* _AIM OF THE TASK_
Using the entries below, write out the line with "When rhombohedral Zr3Te2Se", the line with "A: The calculated band gap E_g is 0.00 eV.", and every line in between, exactly as each is written.

--- ENTRIES SHOWN Enclosed Below ---

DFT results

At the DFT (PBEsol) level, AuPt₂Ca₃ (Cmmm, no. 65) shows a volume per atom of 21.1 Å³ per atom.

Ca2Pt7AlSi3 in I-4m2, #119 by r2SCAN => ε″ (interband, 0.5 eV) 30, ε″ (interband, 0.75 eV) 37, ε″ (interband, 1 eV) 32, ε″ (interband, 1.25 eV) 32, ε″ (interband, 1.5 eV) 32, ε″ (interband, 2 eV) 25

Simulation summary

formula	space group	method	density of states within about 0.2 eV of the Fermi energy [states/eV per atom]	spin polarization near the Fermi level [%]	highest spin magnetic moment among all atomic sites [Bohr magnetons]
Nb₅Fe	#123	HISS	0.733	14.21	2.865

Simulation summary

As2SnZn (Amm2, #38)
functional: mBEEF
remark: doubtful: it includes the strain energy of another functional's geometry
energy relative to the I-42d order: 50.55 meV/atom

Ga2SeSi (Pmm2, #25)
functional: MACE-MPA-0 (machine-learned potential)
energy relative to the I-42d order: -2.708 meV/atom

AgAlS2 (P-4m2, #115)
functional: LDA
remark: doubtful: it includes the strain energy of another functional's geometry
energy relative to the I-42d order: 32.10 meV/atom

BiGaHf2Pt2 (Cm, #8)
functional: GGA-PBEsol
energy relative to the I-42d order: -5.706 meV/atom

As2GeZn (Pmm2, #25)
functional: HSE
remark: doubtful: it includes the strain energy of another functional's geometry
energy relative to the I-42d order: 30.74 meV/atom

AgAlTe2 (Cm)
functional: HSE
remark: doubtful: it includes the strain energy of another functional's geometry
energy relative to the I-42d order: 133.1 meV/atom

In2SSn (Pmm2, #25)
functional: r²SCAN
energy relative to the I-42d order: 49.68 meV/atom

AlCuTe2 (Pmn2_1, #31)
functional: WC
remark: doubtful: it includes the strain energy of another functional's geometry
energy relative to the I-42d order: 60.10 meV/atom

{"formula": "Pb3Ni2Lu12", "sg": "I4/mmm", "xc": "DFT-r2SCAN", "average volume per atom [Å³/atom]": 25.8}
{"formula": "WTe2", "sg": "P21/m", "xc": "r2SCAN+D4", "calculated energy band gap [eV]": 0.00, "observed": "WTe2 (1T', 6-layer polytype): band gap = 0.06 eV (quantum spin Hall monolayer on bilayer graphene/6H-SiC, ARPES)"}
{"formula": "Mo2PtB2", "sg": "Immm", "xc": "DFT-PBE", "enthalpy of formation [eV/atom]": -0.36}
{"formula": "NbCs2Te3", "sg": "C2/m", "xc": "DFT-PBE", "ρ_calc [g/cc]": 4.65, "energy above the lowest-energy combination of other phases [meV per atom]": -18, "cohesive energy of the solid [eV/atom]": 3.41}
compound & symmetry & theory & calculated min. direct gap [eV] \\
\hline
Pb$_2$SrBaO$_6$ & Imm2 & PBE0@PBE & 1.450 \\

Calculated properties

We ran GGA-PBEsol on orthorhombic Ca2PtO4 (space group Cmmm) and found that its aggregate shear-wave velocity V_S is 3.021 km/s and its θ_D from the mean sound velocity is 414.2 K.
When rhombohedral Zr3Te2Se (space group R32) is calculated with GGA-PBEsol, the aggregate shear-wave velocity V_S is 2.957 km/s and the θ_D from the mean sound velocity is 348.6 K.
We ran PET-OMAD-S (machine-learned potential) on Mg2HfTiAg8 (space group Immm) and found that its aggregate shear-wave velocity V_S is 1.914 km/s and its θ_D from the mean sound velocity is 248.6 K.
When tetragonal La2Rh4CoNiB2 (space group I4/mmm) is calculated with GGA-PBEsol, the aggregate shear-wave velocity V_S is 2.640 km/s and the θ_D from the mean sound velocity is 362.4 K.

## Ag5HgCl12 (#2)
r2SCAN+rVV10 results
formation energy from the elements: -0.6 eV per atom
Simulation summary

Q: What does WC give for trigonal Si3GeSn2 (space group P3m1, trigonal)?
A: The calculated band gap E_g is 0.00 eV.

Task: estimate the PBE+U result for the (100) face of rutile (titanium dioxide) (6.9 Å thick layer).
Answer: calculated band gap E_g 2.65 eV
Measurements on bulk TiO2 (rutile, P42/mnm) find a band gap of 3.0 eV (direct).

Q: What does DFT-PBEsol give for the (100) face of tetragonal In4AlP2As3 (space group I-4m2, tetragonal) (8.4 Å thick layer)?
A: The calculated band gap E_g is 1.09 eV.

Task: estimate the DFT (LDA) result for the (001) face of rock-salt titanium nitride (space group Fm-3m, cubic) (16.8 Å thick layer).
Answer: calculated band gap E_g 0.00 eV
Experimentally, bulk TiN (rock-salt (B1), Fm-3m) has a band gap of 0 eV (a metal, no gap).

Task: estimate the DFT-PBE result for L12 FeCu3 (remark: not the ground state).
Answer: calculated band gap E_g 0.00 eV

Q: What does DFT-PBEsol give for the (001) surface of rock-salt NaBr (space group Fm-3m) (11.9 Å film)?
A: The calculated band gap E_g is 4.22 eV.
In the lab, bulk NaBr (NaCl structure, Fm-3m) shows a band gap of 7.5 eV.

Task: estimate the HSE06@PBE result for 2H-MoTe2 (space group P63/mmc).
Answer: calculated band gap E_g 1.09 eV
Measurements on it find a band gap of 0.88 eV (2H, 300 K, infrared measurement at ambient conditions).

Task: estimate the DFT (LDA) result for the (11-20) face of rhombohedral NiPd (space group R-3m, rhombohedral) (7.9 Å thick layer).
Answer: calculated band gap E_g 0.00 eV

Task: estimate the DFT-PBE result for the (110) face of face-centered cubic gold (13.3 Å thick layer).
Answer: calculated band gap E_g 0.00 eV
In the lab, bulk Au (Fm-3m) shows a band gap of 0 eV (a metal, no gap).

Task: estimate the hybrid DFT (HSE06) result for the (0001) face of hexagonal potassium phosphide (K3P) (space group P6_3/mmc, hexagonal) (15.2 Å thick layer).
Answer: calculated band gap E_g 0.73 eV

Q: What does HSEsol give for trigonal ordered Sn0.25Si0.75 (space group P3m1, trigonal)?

--- End of Enclosed ENTRIES SHOWN ---

* _ANSWER TO THIS PROBLEM_
When rhombohedral Zr3Te2Se (space group R32) is calculated with GGA-PBEsol, the aggregate shear-wave velocity V_S is 2.957 km/s and the θ_D from the mean sound velocity is 348.6 K.
We ran PET-OMAD-S (machine-learned potential) on Mg2HfTiAg8 (space group Immm) and found that its aggregate shear-wave velocity V_S is 1.914 km/s and its θ_D from the mean sound velocity is 248.6 K.
When tetragonal La2Rh4CoNiB2 (space group I4/mmm) is calculated with GGA-PBEsol, the aggregate shear-wave velocity V_S is 2.640 km/s and the θ_D from the mean sound velocity is 362.4 K.

## Ag5HgCl12 (#2)
r2SCAN+rVV10 results
formation energy from the elements: -0.6 eV per atom
Simulation summary

Q: What does WC give for trigonal Si3GeSn2 (space group P3m1, trigonal)?
A: The calculated band gap E_g is 0.00 eV.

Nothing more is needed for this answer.